For our user query dashboard (i.e., finding the most common query on enwiki or Commons), we also have an informal heuristic (actually, I don't recall if Erik implemented it as a filter, or if we just keep it in mind when looking at the dashboard), which is that frequent queries without any variation are probably bot-like. For example, if there are 500 searches for English Wikipedia with no variation in spacing or punctuation, that's a bot (or at least a link to that specific search); real humans will have lots of variation: english wikipedia, English Wikipedia, ENGLISH WIKIPEDIA, eNGLISH wIKIPEDIA, english.wikipedia, english  wikipedia, etc.

This is not really bot detection anymore, but I'll include it anyway: for the dashboards, because we are interested in intent, we also do "heavy" normalization and strip all punctuation, including quotes, to group similar queries. All of the varaints of english wikipedia above should get the same results, while "english wikipedia" (with quotes) will get fewer results. However, in both cases the users probably have the same or similar intent.

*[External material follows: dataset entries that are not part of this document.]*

SrHfPt2 (P4/mmm, #123) | HISS | computed Eg 0.00 eV
In2SeBr4 (I4/mmm, #139) | r²SCAN | computed Eg 1.12 eV
Pb4CdSTe4 (R-3m, #166), at p = 6 GPa | HSE | computed Eg 0.58 eV
SrCu2P4 (I4/mmm, #139) | HSE | computed Eg 0.00 eV
AlGaS2F2 (Pm, #6) | HISS | computed Eg 5.59 eV
InAlP2 (I-42d, #122), (001) biaxial strain, ε∥ = +3%, ε⊥ = 0 | HSE | computed Eg 2.15 eV; vs experimental value: In0.5Al0.5P (zincblende random alloy, F-43m): smallest direct gap = 2.6 eV (film, low-temperature optical absorption)
BAl2N3 (Cmc2_1, #36) | evGW0@r2SCAN | computed Eg 6.51 eV
NiPtAl2 (P4/mmm, #123), +1.6% [001] uniaxial strain | DFT-LDA | computed Eg 0.00 eV
KLi2F3 (Immm, #71), (010) biaxial strain, ε∥ = +1.6%, ε⊥ = 0 | HSE | computed Eg 9.15 eV
Pt2In (P-1) | r2SCAN+SOC | computed Eg 0.00 eV
AlPS2TeSe (P1, #1), (1,1) superlattice | GW (G0W0 from HSE06) | computed Eg 2.71 eV
Pb4MgSe2Te3 (R3m, #160) | HISS | computed Eg 1.04 eV
HgTe (P4_2/mnm, #136), (001) biaxial strain, ε∥ = +1.5%, ε⊥ = 0 | GGA-PBEsol | computed Eg 0.00 eV; vs experimental value: unstrained HgTe (phase not stated): band gap = 0.0 eV (zero-gap material)
ZnCd2C3N6 (C2/m) | DFT-LDA | computed Eg 2.08 eV
Ba4BiAsO8 (Cmmm, #65), +1.5% [100] uniaxial strain | r²SCAN | computed Eg 1.88 eV
W4Nb3Mo (Cm), +0.75% biaxial strain in the (001) plane | HSE | computed Eg 0.00 eV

Task: estimate the r2SCAN meta-GGA result for orthorhombic Ag8TeSe6 (Pmn21).
Answer: E_f -0.07 eV atom⁻¹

First-principles data

Crystal & Theory & Remark & Electron barrier [eV] & Hole barrier [eV] \\
\hline
Fm-3m Au(100) on P21/c NdSe2(100) & r²SCAN+rVV10 with HSE06 band edges & this method failed a lab check: a barrier's change between two metals on one substrate; 4f levels left out & -0.16 & 0.60 \\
Calculated properties

- cadmium gallium sulfide (CdGa2S4) (#227): LDA (remark: doubtful: the result may have an error that comes from the set-up or the analysis) CBM effective mass 0.27 m_0; vs experimental value: CdGa2S4 (I-4): electron mass = 0.19 m_e (single crystal, in the basal plane, 10 K, analysis of measured exciton spectra)
- Cs2LiGaH4F2 (#12): PBE+D4 CBM effective mass 0.60 m_0
- scheelite LaNbO4: PBE CBM effective mass 3.54 m_0
- Mg4SSeTe2 (#8): PBEsol CBM effective mass 0.21 m_0
- KTlAl2F8 (Cmmm), -1% biaxial strain in the (001) plane: PBEsol CBM effective mass 0.73 m_0
- Au2O3 (Fdd2): AM05 CBM effective mass 0.94 m_0
- yttrium tantalum niobium oxide (Y6TaNbO14) (#12), -0.75% biaxial strain in the (010) plane: PBE (remark: doubtful) CBM effective mass 2.52 m_0
- scandium aluminum oxide (Sc3AlO6) (#146): r2SCAN (remark: doubtful) CBM effective mass 2.40 m_0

First-principles data

Ru₅CoTiTa in Pm, monoclinic | GGA-PBEsol | density of states within about 0.4 eV of the Fermi level 1.157 states/eV per atom | highest zone-centre vibration of the computed cell 240.8 cm⁻¹ | energy of mixing from TaTiCo6 and TaTiRu6 in the Pmm2 structure 15.12 meV/atom
Ni₃PtCo₃Mn in Pmm2, orthorhombic, Cu substituting for Co (next to 4 Co, 2 Mn, 4 Ni and 2 Pt), 1 in 12 | GGA-PBEsol | density of states within about 0.4 eV of the Fermi level 1.346 states/eV per atom | spin polarisation near the Fermi level -24.74 % | net spin moment of the cell 37.41 μB | largest spin moment on one atom 2.924 μB
Fe5Co3Pt8 in Pm | HSEsol | density of states within about 0.4 eV of the Fermi level 0.298 states/eV per atom | spin polarisation near the Fermi level -26.64 % | largest spin moment on one atom 3.565 μB
L12 Pd₃Ti in Pm3̄m, cubic, Li substituting for Ti, 1 in 8 | GGA-PBEsol (remark: doubtful: the average over energy may be far from the value at the Fermi level itself, and can even change the other way) | density of states within about 0.4 eV of the Fermi level 0.433 states/eV per atom
Ga₆N₃P₂As in Pm, monoclinic | HSE | density of states within about 0.4 eV of the Fermi level 0.012 states/eV per atom
Ba7Bi3O2 in I4/mmm, neutral Bi vacancy (12-fold site), 24-atom cell | r²SCAN | density of states within about 0.4 eV of the Fermi level 0.681 states/eV per atom
ScTi3As2 in I4mm, neutral As-on-Ti antisite (5-fold site), 30-atom cell | SCAN | density of states within about 0.4 eV of the Fermi level 0.799 states/eV per atom
Pd₉PtNb₂ in P4/mmm, tetragonal, neutral missing Nb atom, 24-atom cell | HSEsol (remark: doubtful) | density of states within about 0.4 eV of the Fermi level 0.457 states/eV per atom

Hg2OCl (P-1), In dopant on a Hg site (2-fold site), 1 out of 16; HSE06; calculated widest gap near the Fermi level 2.400 eV; calculated gap between filled and empty levels 0.000 eV
Y2Nb3C4 (C2/m); PBEsol; formation energy -0.59 eV per atom
ScAg8 (I4/mmm); HSE06 (remark: doubtful: it includes the strain energy of another functional's geometry); formation energy -0.05 eV per atom
Sb3Se4 (R-3m), neutral Sb vacancy defect (site 1 of 2), Se-rich environment, 49 atoms per supercell; TM (remark: doubtful: it includes the strain energy of another functional's geometry); formation energy -1.62 eV
(10-10) SmAgPb surface (P63mc), 4.2 Å thin film; PET-OMat-S (machine-learned potential); surface energy 0.91 J/m²
Ca5Pd4Ag (P4/mmm), (110) surface, 9.9 Å film; r2SCAN+SOC; calculated band gap 0.00 eV
In2GaAlAs4 (I-42m); HSE06; calculated widest gap near the Fermi level 1.176 eV; calculated gap between filled and empty levels 1.176 eV
Rh3Pt5 (I4/mmm); r2SCAN+SOC (remark: doubtful: it includes the strain energy of another functional's geometry); formation energy -0.02 eV per atom
Ti5Si3 (pentatitanium trisilicide) (P63/mcm), Co dopant on a Si site, 1 out of 12; HSE06 (remark: doubtful); substitution energy 2.93 eV
ordered Sb2S1.5Se1.5 (P21/m), neutral Sb vacancy defect (next to 3 S and 3 Se), relative to the pure elements, supercell of 40 atoms; r2SCAN+D3(BJ); formation energy 2.84 eV
La2Rh3Ni (R-3m), Ag dopant on a Rh site, 1 out of 12; PBEsol; substitution energy 0.89 eV
Sr2Ni3, (100) surface slab, ≈8 Å thick, Sr → Eu substitution at the outermost Sr sites; HISS; magnetic moment 1.89 μB per atom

BTullis added subscribers: odimitrijevic, BTullis.

I have discovered this ticket: T310846: Improve Bot Detection Heuristics

Perhaps that should be merged as a duplicate of this. @odimitrijevic, what do you think?

Product Analytics reports monthly metrics and we have observed a spike in automated bot traffic in the recent months of 2022 (Ref: Key Product Metrics)
Questions we want to address:

cc @JAllemandou , we discussed this in the DE office hours today.

We are once again seeing a rise in automated traffic in March 2023. This time it is showing up on external (search engine) referral traffic. (chart) in addition to none/direct traffic.

image.png (514×1 px, 77 KB)

March 2023 Key Product Metrics

leila added subscribers: Miriam, leila.

Context for moving the task to the freezer: We don't have plans to prioritize working on this task in the coming 6 months. @Miriam would like to hold a conversation within the Data Science and Engineering group on this topic. She will create a dedicated task for that work when the time comes.